The newspaper said that Taiwan's public aversion to nuclear power seems to be far stronger than Japan's despite the trauma of Japan's 2011 Fukushima meltdown. Tokyo responded to the nuclear disaster, the second worst in history after Chernobyl, by idling its 50 reactors and giving in to public demands to replace nuclear power, which contributes to 30 per cent of the nation's energy.

Yet the Japanese public changed their minds after they "found themselves spending an extra 9.2 trillion yen (S$112.9 billion) on energy imports in the first two years without nuclear," the newspaper said. Meanwhile, South Korea "plans to increase its reliance on nuclear to as much as 45 per cent by 2035 from about 33 per cent today."

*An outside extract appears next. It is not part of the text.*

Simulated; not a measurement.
{"formula": "Bi14O20(SeO4)", "space_group": "P1", "property": "spin–orbit splittings at the band edges", "method": {"name": "r²SCAN with spin–orbit coupling", "program": "dft", "known_error": "In our tests on 11 semiconductors with no atom heavier than tellurium, r²SCAN's split-off energies were typically 5% under the measured ones (in Carrier and Wei, arXiv:cond-mat/0403409), while its gaps are usually too narrow, and its spin splittings have had only one test against measurement (Sakano et al., arXiv:1205.3005)."}, "notes": ["The bands, and so the gap, were made self-consistent with spin–orbit coupling, with no atom moved.", "Coordinates of k are in the reciprocal axes of the conventional cell.", "The remaining notes are on the crystal's structure and ground state.", "With spin–orbit coupling a gap in r²SCAN is usually too narrow, so it needn't be nearer the real one than the gap without."], "caution": "The crystal's structure or ground state is in some doubt; see the notes after the results.", "structure": {"cell": {"a": 8.755, "b": 8.754, "c": 10.58, "alpha": 65.84, "beta": 65.64, "gamma": 89.68}, "sites": [["Bi", "1a", 0, 0, 0], ["Bi", "1a", 0.0261, 0.4923, 0.6618], ["Bi", "1a", 0.1148, 0.9327, 0.3511], ["Bi", "1a", 0.195, 0.4067, 0.9978], ["Bi", "1a", 0.2485, 0.8349, 0.6611], ["Bi", "1a", 0.3363, 0.3382, 0.3228], ["Bi", "1a", 0.4034, 0.8052, 0.0038], ["Bi", "1a", 0.5328, 0.7496, 0.3191], ["Bi", "1a", 0.5975, 0.2137, 0.9991], ["Bi", "1a", 0.6787, 0.7162, 0.6656], ["Bi", "1a", 0.7429, 0.1468, 0.3222], ["Bi", "1a", 0.8096, 0.6212, 0.9772], ["Bi", "1a", 0.9036, 0.0599, 0.6654], ["Bi", "1a", 0.9375, 0.5533, 0.3202], ["Se", "1a", 0.4727, 0.3047, 0.6339], ["O", "1a", 0.0068, 0.8783, 0.8196], ["O", "1a", 0.0722, 0.5804, 0.816], ["O", "1a", 0.0883, 0.3988, 0.4189], ["O", "1a", 0.1357, 0.7681, 0.1738], ["O", "1a", 0.1605, 0.0331, 0.5096], ["O", "1a", 0.2257, 0.7324, 0.5079], ["O", "1a", 0.2671, 0.2491, 0.6884], ["O", "1a", 0.2891, 0.2733, 0.1692], ["O", "1a", 0.349, 0.6495, 0.9065], ["O", "1a", 0.4697, 0.6052, 0.154], ["O", "1a", 0.4694, 0.9471, 0.1637], ["O", "1a", 0.4985, 0.4522, 0.6872], ["O", "1a", 0.5518, 0.1386, 0.7086], ["O", "1a", 0.5748, 0.387, 0.4425], ["O", "1a", 0.5854, 0.9028, 0.4181], ["O", "1a", 0.6457, 0.2768, 0.1508], ["O", "1a", 0.7072, 0.8192, 0.8223], ["O", "1a", 0.7678, 0.518, 0.8181], ["O", "1a", 0.7994, 0.7849, 0.1483], ["O", "1a", 0.8477, 0.1564, 0.9055], ["O", "1a", 0.8627, 0.9763, 0.5076], ["O", "1a", 0.9225, 0.6751, 0.5075], ["O", "1a", 0.9592, 0.0896, 0.1767], ["O", "1a", 0.9791, 0.4582, 0.1481]], "relaxed_in": "r²SCAN", "starting_structure": "a guess, made by putting other elements into another crystal's structure, and relaxing or resizing it with learned potentials"}, "values": {"r²SCAN_gap_without_the_coupling_eV": 3.17, "r²SCAN_gap_with_the_coupling_eV": 2.83, "valence_top_at": "near k = (0, 0, 0.25)", "conduction_bottom_at": "near k = (0.5, 0.48, 0.48)", "valence_spin_splitting_meV": 49, "conduction_spin_splitting_meV": 3, "conduction_spin_splitting_coefficient_α_eV_Å": 0.12}, "ground_state": {"method": "r²SCAN", "program": "dft", "energy_above_hull_meV_per_atom": 0, "magnetic_order": "none"}, "notes_on_the_results": {"notes": ["Without the coupling, neither edge is a threefold level that lies clear of the other bands, so no split-off energy is given.", "Spins at the valence edge: the band's two branches lie 49 meV apart. The edge lies 0.182 Å⁻¹ from Γ, where time reversal makes them meet, and 40 meV higher than the band there. The mean of the two branches is higher at the edge too, and without the coupling the edge already lies 0.16 Å⁻¹ from Γ. So it has been moved by something besides the splitting, and no linear coefficient describes it. Close to Γ the band's branches part by 2αk, with α of 0.38 eV Å roughly along [1 2 −3], 0.21 roughly along [0 3 1], and 0.12 at right angles to both, which doesn't count as the edge's.", "Spins at the conduction edge: the band's two branches lie 3.5 meV apart. The edge lies 0.017 Å⁻¹ from the zone-boundary point k = (0.5, 0.5, 0.5), where time reversal makes them meet, and under 1 meV lower than the band there. Near that point they part by 2αk, with a linear coefficient α of 0.12 eV Å roughly along [2 3 3], under 0.05 roughly along [3 1 −2], and next to nothing at right angles to both. The spins mix Rashba's pattern with Dresselhaus's. Their component along any one axis makes up at most 86% of their squared length, with each direction of k weighted by its splitting squared. Rashba's pattern makes up 33% of the spins' squared length, with the same weights.", "The remaining notes are on the crystal's structure and ground state.", "The ground state's band edges weren't searched for again with spin–orbit coupling, so its gap with that may be too wide.", "Without spin–orbit coupling, a wide gap in r²SCAN of an oxide of Bi is typically within about 10% of the measured edge of absorption."]}, "run_times": {"this_property": ["r²SCAN+SOC single point with band energies (39 atoms, 3×3×3 k-mesh, with a search for the band edges over many further k-points): 6.0 min on 16 vCPUs (AMD EPYC)."]}}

Citing government estimates often contested by anti-nuclear activists in Taiwan, the newspaper pointed out that if Taiwan goes nuclear power free now, it would see a 40-per cent electricity price hike. The nation's state-run utility corporation, Taipower, will go bankrupt if Taiwan's Four Nuclear Power Plant, which is under construction, does not open, the article quoted Taipower as saying.

"A post-nuclear Taiwan would also be worse-equipped to withstand coercive pressure from China, such as a ban on cross-Strait coal exports or a blockade in the event of war," the newspaper observed. "The island currently holds about two weeks' worth of strategic energy reserves."

"While Tokyo and Seoul are pursuing regulatory reform and a balanced energy mix, Taipei is moving toward increasingly radicalized street politics and nuclear zero. That's risky territory for any nation, let alone one stuck in China's shadow," the article concluded.